INVESTING STATISTICS BASED ON REALITY
One good thing about investing is that past results can be studied and analyzed. The overall consensus is that asset allocation, market timing and fund managers (the so-called experts) DO NOT BEAT the market indexes over time. That makes the chances of an individual investor beating the market a daunting task.
WHAT SHOULD I DO WITH MY MONEY?
It is more likely a waste of time to try to beat the market yourself or pay fees to the “professionals” to manage your investments. But just because that is true, certain investing principles stand to be true over time.
Asset allocation is important as well as diversification of your investment portfolio. This is due to the fact that you should not keep all or most of your eggs in one basket. Prices rise and fall in every market and no one knows what the future will bring. That said, individual risk tolerance plays a big factor in how an investor should allocate his portfolio.
WHAT SHOULD BE MY STRATEGY RIGHT NOW?
The first step is to determine your asset allocation. You always will need cold hard cash reserves. Determine how much cash you will need. Most experts say 6-12 months living expenses as well as extra for any likely future expenses over the next 3 to 5 years.

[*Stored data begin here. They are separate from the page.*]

Computed values

Ru2YB2 (I4/mmm, no. 139) by SevenNet-l3i5 (machine-learned potential) → volume 14.2 Å³ per atom
Mg5HgS4Te2 (R3, no. 146) by DFT-r2SCAN → volume 26.5 Å³ per atom
VAg3Se4 (P-43m, no. 215) by PET-MAD-S 1.6+D3(BJ) (machine-learned potential) → volume 28.8 Å³ per atom
ordered In0.5Al0.5P0.75As0.25 (P-4m2, no. 115), +1.5% [110] uniaxial strain by DFT-r2SCAN → volume 23.7 Å³ per atom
DFT results

Mg6NiO8 (magnesium nickel oxide) in Fm-3m, No. 225, point defect Al_Ni
functional: r2SCAN, against HSE06's band edges
acceptor level above the VBM: 1.25 eV
deepest defect level measured from the nearest band edge: 1.25 eV
defect luminescence band maximum: 1.00 eV
defect capture barrier E_b (classical): 0.27 eV

CdI2-type SiS2 in P-3m1, interstitial N
functional: r2SCAN+rVV10, against HSE06's band edges
acceptor level above the VBM: 1.31 eV
deepest defect level measured from the nearest band edge: 0.91 eV

olivine-type Mg2GeS4, point defect In_Ge
functional: r2SCAN, against HSE06's band edges
acceptor level above the VBM: 0.71 eV
deepest defect level measured from the nearest band edge: 0.71 eV

ordered Sn0.2Ge0.8Te0.8Se0.2 in R3m, No. 160, point defect Sb_Se
functional: a hydrogen-like model (on r2SCAN's band mass)
remark: a hydrogen-like estimate
acceptor level above the VBM: 0.00 eV
deepest defect level measured from the nearest band edge: 0.00 eV

Ag2CdSiTeS3 in Cm, No. 8, point defect Ga_Si
functional: a hydrogen-like model (on r2SCAN's band mass)
remark: a hydrogen-like estimate
acceptor level above the VBM: 0.11 eV
deepest defect level measured from the nearest band edge: 0.11 eV

orthorhombic zinc tin nitride in Pna2_1, No. 33, point defect Na_Zn
functional: r2SCAN, against HSE06's band edges
acceptor level above the VBM: 0.18 eV
deepest defect level measured from the nearest band edge: 0.18 eV

ordered Cd0.875Zn0.125Te in F-43m, No. 216, point defect Li_Zn
functional: a hydrogen-like model (on r2SCAN+rVV10's band mass)
remark: a hydrogen-like estimate
acceptor level above the VBM: 0.08 eV
deepest defect level measured from the nearest band edge: 0.08 eV

Cu2GeO3 in Cc, No. 9, point defect Ga_Ge
functional: r2SCAN, against HSE06's band edges
acceptor level above the VBM: 0.20 eV
deepest defect level measured from the nearest band edge: 0.20 eV

gallium arsenide, point defect Pd_Ga
functional: r2SCAN, against HSE06's band edges
acceptor level above the VBM: 0.67 eV
deepest defect level measured from the nearest band edge: 0.67 eV

AgCuHgSiSe4 in I-4, B on Si's site
functional: a hydrogen-like model (on r2SCAN's band mass)
remark: a hydrogen-like estimate
acceptor level above the VBM: 0.04 eV
deepest defect level measured from the nearest band edge: 0.04 eV

ordered Mg0.4Cd0.6Se in I-4m2, No. 119, point defect Na_Mg
functional: r2SCAN+rVV10, against HSE06's band edges
acceptor level above the VBM: 0.53 eV
deepest defect level measured from the nearest band edge: 0.53 eV

Pb2SbI in R-3m, interstitial N
functional: a hydrogen-like model (on r2SCAN+rVV10's band mass)
remark: a hydrogen-like estimate
acceptor level above the VBM: 0.00 eV
deepest defect level measured from the nearest band edge: 0.00 eV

Calculated properties

The point defect P_B (site 2 of 3) in ω-tungsten diboride (1 in 32) was studied in r²SCAN, where its DOS within ~0.4 eV of E_F equals 0.279 states/eV per atom.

The leftovers should be used for investment and growth. Stocks are the most volatile short-term but offer the best historical returns long term. The more time you have before you need to touch the money invested, the more percent you should keep in stocks. You can have some rough years in down markets, but in the long run, the market always recovers. The rest of your investments can be put into less risky investments and to diversify.
Finally, you must be realistic about your risk tolerance. No one will stick to a long-term investing strategy if it does not fit in with their appetite for risk. For example: a 30-year-old with 80% of their portfolio in stocks with a low appetite for risk who has had stellar returns the last 3 years suddenly sees the market tanking as we enter a recession and bear market in stocks. Would you think he will just hold on, or sell all of the stock positions due to fear? My guess is that emotion will overtake logic and that investor will not stick to the plan.
Thus your plan should be: calculate cash reserves, and determine your asset allocation based on your investment horizon and risk tolerance. Rebalance as needed and stick to your plan. Adjust it as your needs change and investment horizon shortens.